An English professor at Wellesley College since 1989, Meyer teaches courses in nineteenth-century British literature, early twentieth-century American literature, and creative writing, particularly writing for children. As a literary critic, Meyer focuses on Victorian and American literature, with a particular interest in the relationship between literature and history, as well as the intersections between race and gender. Her book, Imperialism at Home: Race and Victorian Women’s Fiction, examines how race relations are used as a metaphor for the relationships between men and women in the fiction of Charlotte Brontë, Emily Brontë, and George Eliot.
About Skating with the Statue of Liberty, from Penguin Random House:
It is January 1942, and Gustave, a twelve-year-old Jewish boy, has made it to America at last.

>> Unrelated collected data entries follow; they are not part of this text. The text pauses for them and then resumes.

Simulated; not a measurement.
{"formula": "Li2CuP2O7", "space_group": "C2/c", "property": "orbital make-up of the electronic states", "method": {"name": "r²SCAN+U (U = 3 eV on Cu), with Löwdin's projections of the states", "program": "our DFT code", "known_error": "In our tests on eleven compounds of Cr to Ni, VASP's U, which acts on other orbitals than our DFT code's, gave the d states 1 to 9 points more of the valence edge, in one made the lowest empty state another band's, and moved the d states' centre up by up to 0.4 eV and the anion's p down by up to 0.6 in the five where those were compared, while another choice of orbitals often changes a share by 10 to 60% of itself."}, "notes": ["Our DFT code projects the states on free atoms' orbitals, made orthogonal by Löwdin's method, and our own script averages over energy, so counts and shares are approximate.", "A shell's centre is the mean energy of the middle 80% of its filled states, over all its element's atoms, and its marks are the means around their 10% and 90% points. Its count includes its share of the bonds, so a formally empty shell has one too.", "What a shell has below the lowest energy that is counted, as in the 2s bands of N, O and F, is left out, so its count can be short.", "Energies are from the valence-band top, and states are counted down to −12 eV. A shell may have gaps between its marks, so its centre is a mean and needn't be a level. Weight in a distant band can pull a mark far out, and the centre too.", "The U lowers the filled states of the shell that it acts on and raises the empty ones, so these figures depend on its size.", "The shares of the highest filled and the lowest empty state are means over any states that are degenerate with them. Those within 0.3 eV can differ, since a flatter band nearby can outweigh that state.", "The rest of the states lies in shells that aren't named, such as most elements' outer s, or in no orbital, as between the atoms. Most metals' empty p shells aren't projected on, so their neighbours' counts and shares take in part of that weight.", "The remaining notes are on the crystal's structure and ground state.", "In our tests on ten oxides and oxychlorides of divalent Cu, the gap in r²SCAN with a U missed measured ones by 0.4 eV on average, and was from 1.0 too narrow to 0.4 too wide.", "r²SCAN+U can choose the wrong magnetic order, or give one to a crystal that really has none."], "caution": "The crystal's structure or ground state is in some doubt; see the notes after the results.", "structure": {"cell": {"a": 15.31, "b": 4.875, "c": 8.63, "beta": 114.61}, "sites": [["Li", "8f", 0.1887, 0.141, 0.0511], ["Cu", "4a", 0, 0, 0], ["P", "8f", 0.1013, 0.3676, 0.3135], ["O", "4e", 0, 0.532, 0.25], ["O", "8f", 0.0989, 0.1542, 0.4416], ["O", "8f", 0.1021, 0.2292, 0.1548], ["O", "8f", 0.1793, 0.424, 0.8876]], "relaxed_in": "r²SCAN+U (U = 3 eV on Cu)", "starting_structure": "a calculated one from the Materials Project"}, "values": {"filled_shells": {"Cu 3d": {"electrons_per_atom": 9.2, "centre_eV": -3.15, "lower_mark_eV": -5.4, "upper_mark_eV": -1.4}, "P 3p": {"electrons_per_atom": 1.1, "centre_eV": -5.27, "lower_mark_eV": -8.4, "upper_mark_eV": -2.2}, "O 2p": {"electrons_per_atom": 5.1, "centre_eV": -2.96, "lower_mark_eV": -6.7, "upper_mark_eV": -0.7}}, "shares_within_0.3_eV_of_the_valence_band_top_percent": {"O 2p": 85, "Cu 3d": 13, "the rest": 2}, "shares_within_0.3_eV_of_the_conduction_band_bottom_percent": {"Cu 3d": 68, "O 2p": 24, "P 3p": 1, "the rest": 6}, "shares_of_the_highest_filled_state_percent": {"O 2p": 84, "Cu 3d": 13, "the rest": 2}, "shares_of_the_lowest_empty_state_percent": {"Cu 3d": 69, "O 2p": 22, "P 3p": 2, "the rest": 7}}, "ground_state": {"method": "r²SCAN+U", "program": "our DFT code", "energy_above_hull_meV_per_atom": 0, "magnetic_order": "antiferromagnetic"}, "notes_on_the_results": {"notes": ["The remaining notes are on the crystal's structure and ground state.", "Learned potentials relaxed some other structures of this formula and put them higher, and DFT didn't calculate them, so one may still be lower.", "The electrons with a U may settle in several states, and this is the lowest that a search found in this cell."]}, "run_times": {"this_property": ["Our DFT code, r²SCAN+U single point with density of states (24 atoms, 144 k-points, 1,008-point k-mesh for the density of states, spin-polarised): 3.4 min on 16 vCPUs (AMD EPYC)."]}}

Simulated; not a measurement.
{"formula": "Sr3Au4Sn4", "space_group": "Immm", "property": "optical response and colour of a metal", "method": {"name": "r²SCAN", "program": "dft", "known_error": "In our tests on 21 metals, its reflectance near 633 nm missed the measured one by 4 percentage points in the median, but by 19 to 28 in copper, TiN and AuAl₂, and in an earlier test by 38 in VN."}, "notes": ["The spectrum is that of independent particles, without local fields or spin–orbit coupling. The free electrons' damping isn't calculated, but taken as 0.1 eV. The transitions between bands are smeared by 0.1 eV, and their lifetimes, which would smooth peaks and dips, are left out.", "A reflectance is a flat surface's at normal incidence, and the colour is that of its mirror reflection in daylight. They and ε are means over polarisations. The film is free-standing and has that mean ε, and the sunlight is AM1.5G. The sphere is far smaller than the wavelength, and a value for a range is a mean over photon energy.", "r²SCAN puts the filled d bands of Au too high, so any transitions from them begin too low, in a true metal by some tenths of an eV.", "The lowest plasmon is taken as the first energy at which ε₁ rises through zero with an ε₂ under 2, or under 5 if that zero is sharp. The strongest peak of energy loss can lie far higher. Over 8 eV ε₁ often grazes zero, so the plasmon can be many eV wide, and another zero could have counted. Its energy hasn't been tested against measurement."], "values": {"unscreened_plasma_energy_of_free_electrons_eV": 4.24, "least_unscreened_plasma_energy_over_polarisations_eV": 2.5, "polarisation_of_plasmon_and_onset": "along b", "lowest_plasmon_eV": 11.55, "interband_onset_eV": null, "reflectance_percent": {"450 nm": 43, "550 nm": 48, "633 nm": 59, "650 nm": 60}, "permittivity_at_633_nm": {"ε1": -6.1, "ε2": 12}, "interband_ε2": {"0.5 eV": 57, "0.75 eV": 38, "1 eV": 28, "1.25 eV": 22, "1.5 eV": 20, "2 eV": 11, "3 eV": 8.2, "5 eV": 5.6}, "plasmonic_quality_−ε1/ε2_at_633_nm": 0.51, "colour_CIELAB": {"L*": 76, "a*": 6, "b*": 7, "C*": 9}, "sunlight_absorbed_by_an_opaque_piece_percent": 40, "daylight_through_a_10_nm_film_percent": 39, "width_of_hyperbolic_range_eV": 0.0, "absorption_of_a_small_sphere_in_water_um2_per_um3": {"400 to 700 nm": 25, "700 to 1350 nm": 6.6}, "mean_interband_ε2_from_800_to_2500_nm": 31}, "structure": {"cell": {"a": 4.366, "b": 4.711, "c": 28.678}, "sites": [["Sr", "2a", 0, 0, 0], ["Sr", "4j", 0.5, 0, 0.355], ["Au", "4i", 0, 0, 0.4518], ["Au", "4j", 0.5, 0, 0.1895], ["Sn", "4i", 0, 0, 0.2531], ["Sn", "4j", 0.5, 0, 0.095]], "relaxed_in": "r²SCAN", "starting_structure": "a calculated one from the Alexandria database"}, "ground_state": {"method": "r²SCAN", "program": "dft", "energy_above_hull_meV_per_atom": 46, "magnetic_order": "none"}, "notes_on_the_results": {"notes": ["The free electrons' plasma energy is 4.24 eV (4.8 along a, 5.0 along b and 2.5 along c). The plasmon is given for light polarised along b, where the crystal conducts best. With the transitions between bands, the lowest plasmon lies at 11.55 eV, where that polarisation's ε₁ rises through zero and ε₂, with the free electrons' part, is 0.77.", "For light polarised along b, the ε₂ of the transitions between bands is already over 1 at 0.3 eV, the lowest energy that is looked at, so no onset is given. A clear window, in which it stays under 1 just above the plasmon, is looked for only where the plasmon lies under 5 eV.", "At 633 nm, by axis, ε is −5.2 + 5.9i along a, −10 + 16i along b and −2.7 + 14i along c. Depending on the polarisation, it reflects 59% along a, 65% along b and 52% along c, a contrast of 14 points by the unrounded values.", "The absorption of a small sphere of it in water has no strong, clear peak between 0.5 and 5 eV, but rises to 84 μm² per μm³ by 5 eV. The sphere's plasmon needs ε₁ near −3.5 and a small ε₂.", "From 2.41 eV to 3.93 eV, ε₁ is negative for one polarisation and positive for another, and that is the widest of several such stretches. But to count as hyperbolic it has to be larger in size than ε₂ in both, and no such range is 0.05 eV wide. Within that stretch it comes nearest at 2.72 eV, where ε is 2.7 + 5.5i along a, −6.3 + 10i along b and −1.4 + 9.2i along c."]}, "run_times": {"this_property": ["r²SCAN single point with independent-particle optics (11 atoms, 200 k-points, 179 bands, k·p interpolation between the k-points): 3.8 min on 4 vCPUs (AMD EPYC)."]}}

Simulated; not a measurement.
{"formula": "Mg3NF3", "space_group": "Pm-3m", "property": "Seebeck coefficient against doping and temperature", "of": {"carriers": "holes"}, "method": {"name": "Boltzmann equation at a constant relaxation time, on HSE06's bands with spin–orbit coupling, as our own script fitted them to its levels and r²SCAN's", "program": "The DFT code and BoltzTraP2 26.3.1"}, "notes": ["BoltzTraP2 interpolated the bands from 47 k-points that symmetry leaves distinct, and misses further points near the edges by about 1 meV.", "Each mass is that of one parabolic band with as many holes and the same conductivity or Seebeck coefficient.", "While one sign of carrier conducts, the coefficient depends on how the relaxation time changes with energy, and not on its length. The second set of values has scattering in proportion to the density of states, which in doped crystals missed measurements by more, nearly always falling short, and sometimes had the wrong sign.", "Doping only moves the Fermi level in the static crystal's bands, which is crude at 10²¹ per cm³. Phonon drag and polarons are left out, and whether the crystal can be so doped or so heated isn't calculated.", "The remaining notes are on the crystal's structure and ground state.", "The gap in r²SCAN is typically 20 to 30% too narrow, by our tests."], "caution": "Some of these results are doubtful; see the notes after them.", "structure": {"cell": {"a": 4.205}, "sites": [["Mg", "3c", 0, 0.5, 0.5], ["N", "1b", 0.5, 0.5, 0.5], ["F", "3d", 0.5, 0, 0]], "relaxed_in": "r²SCAN", "starting_structure": "a measured one from the Crystallography Open Database"}, "values": {"net_doping_per_cm3": [1e+18, 1e+19, 1e+20, 1e+21], "seebeck_coefficient_microvolt_per_K": {"300 K": [667, 470, 275, 110], "600 K": [771, 572, 376, 194], "900 K": [842, 644, 446, 257]}, "seebeck_coefficient_with_scattering_by_density_of_states_microvolt_per_K": {"300 K": [602, 404, 215, 65], "600 K": [698, 500, 304, 122], "900 K": [758, 560, 363, 173]}, "conductivity_over_relaxation_time_1e18_per_ohm_m_s": {"300 K": [0.013, 0.13, 1.3, 12], "600 K": [0.011, 0.11, 1.1, 11], "900 K": [0.0094, 0.094, 0.94, 8.9]}, "fermi_level_below_the_valence_band_top_eV": {"300 K": [-0.13, -0.07, -0.01, 0.09], "600 K": [-0.33, -0.21, -0.09, 0.05], "900 K": [-0.56, -0.38, -0.2, -0.01]}, "conductivity_mass_in_electron_masses": {"300 K": [2.2, 2.2, 2.2, 2.4], "600 K": [2.5, 2.5, 2.5, 2.7], "900 K": [3.0, 3.0, 3.0, 3.2]}, "seebeck_mass_in_electron_masses": {"300 K": [3.8, 3.9, 3.9, 4.0], "600 K": [4.3, 4.3, 4.3, 4.5], "900 K": [4.9, 5.0, 5.0, 5.2]}, "highest_power_factor_over_relaxation_time_1e10_W_per_m_K2_s": {"300 K": 15, "600 K": 39, "900 K": 59}, "doping_at_that_power_factor_per_cm3": {"300 K": 7e+20, "600 K": 1e+21, "900 K": 1e+21}, "seebeck_coefficient_at_that_power_factor_microvolt_per_K": {"300 K": 133, "600 K": 194, "900 K": 257}, "gap_of_these_bands_eV": 5.35}, "ground_state": {"method": "r²SCAN", "program": "dft", "energy_above_hull_meV_per_atom": 0, "magnetic_order": "none"}, "notes_on_the_results": {"notes": ["The bands are r²SCAN's, corrected by a fit to HSE06's own levels at 46 k-points. Near the edges the fit misses a point that is left out of it by about 1 meV, on average.", "The bands have a gap of 5.35 eV, against a gap of 4.47 eV in r²SCAN with spin–orbit coupling.", "Within 0.3 eV of their top, the valence bands have maxima at Γ (one valley, shared by 3 bands).", "The highest power factor is sought among the dopings of 10¹⁷ to 10²¹ per cm³ that give the coefficient the carriers' own sign, and leave the Fermi level within 0.5 eV of the gap. At 600 and 900 K it is still rising at one of those limits."], "on_the_method": {"known_error": "In our only tests with gaps over 1 eV in r²SCAN, on three oxides and TiCoSb, whose gaps reach 2.2 eV, it fell short of all 14 measured coefficients, typically by a third."}}, "run_times": {"this_property": ["r²SCAN+SOC single point with band energies, 4 runs (7 atoms, 128 k-points): from 6 s (bands at 8 k-points) to 11 s (bands at 37 k-points) on 4 vCPUs (AMD EPYC), summing to 35 s.", "Gaussian-process model of a hybrid's correction to the bands, 3 runs: 1 s each on 4 vCPUs, summing to 3 s.", "HSE06+SOC single point with band energies, 2 runs (7 atoms, 5×5×5 k-mesh, light settings): 48 s (bands at 16 k-points) and 55 s (bands at 20 k-points) on 16 vCPUs (AMD EPYC).", "BoltzTraP2, band interpolation and Boltzmann transport (7 atoms, 4 bands, 47 irreducible k-points): 4 s on 4 vCPUs (Intel Xeon).", "BoltzTraP2, band interpolation and search for valleys (7 atoms, 4 bands, 47 irreducible k-points): 2 s on 4 vCPUs (Intel Xeon).", "Together these used 30 vCPU-minutes."]}}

After escaping with his family from Nazi-occupied France, after traveling through Spain and Portugal and across the Atlantic Ocean, he no longer has to worry about being captured by the Germans. But life is not easy in America, either. Gustave feels out of place in New York. His clothes are all wrong, he can barely speak English, and he is worried about his best friend, Marcel, also Jewish, who is in grave danger back in France. Then there is September Rose, an African American and the most interesting girl in school, who for some reason doesn’t seem to want to be friends with him. Gustave is starting to notice that not everyone in America is treated equally, and his new country isn’t everything he’d expected. But he isn’t giving up.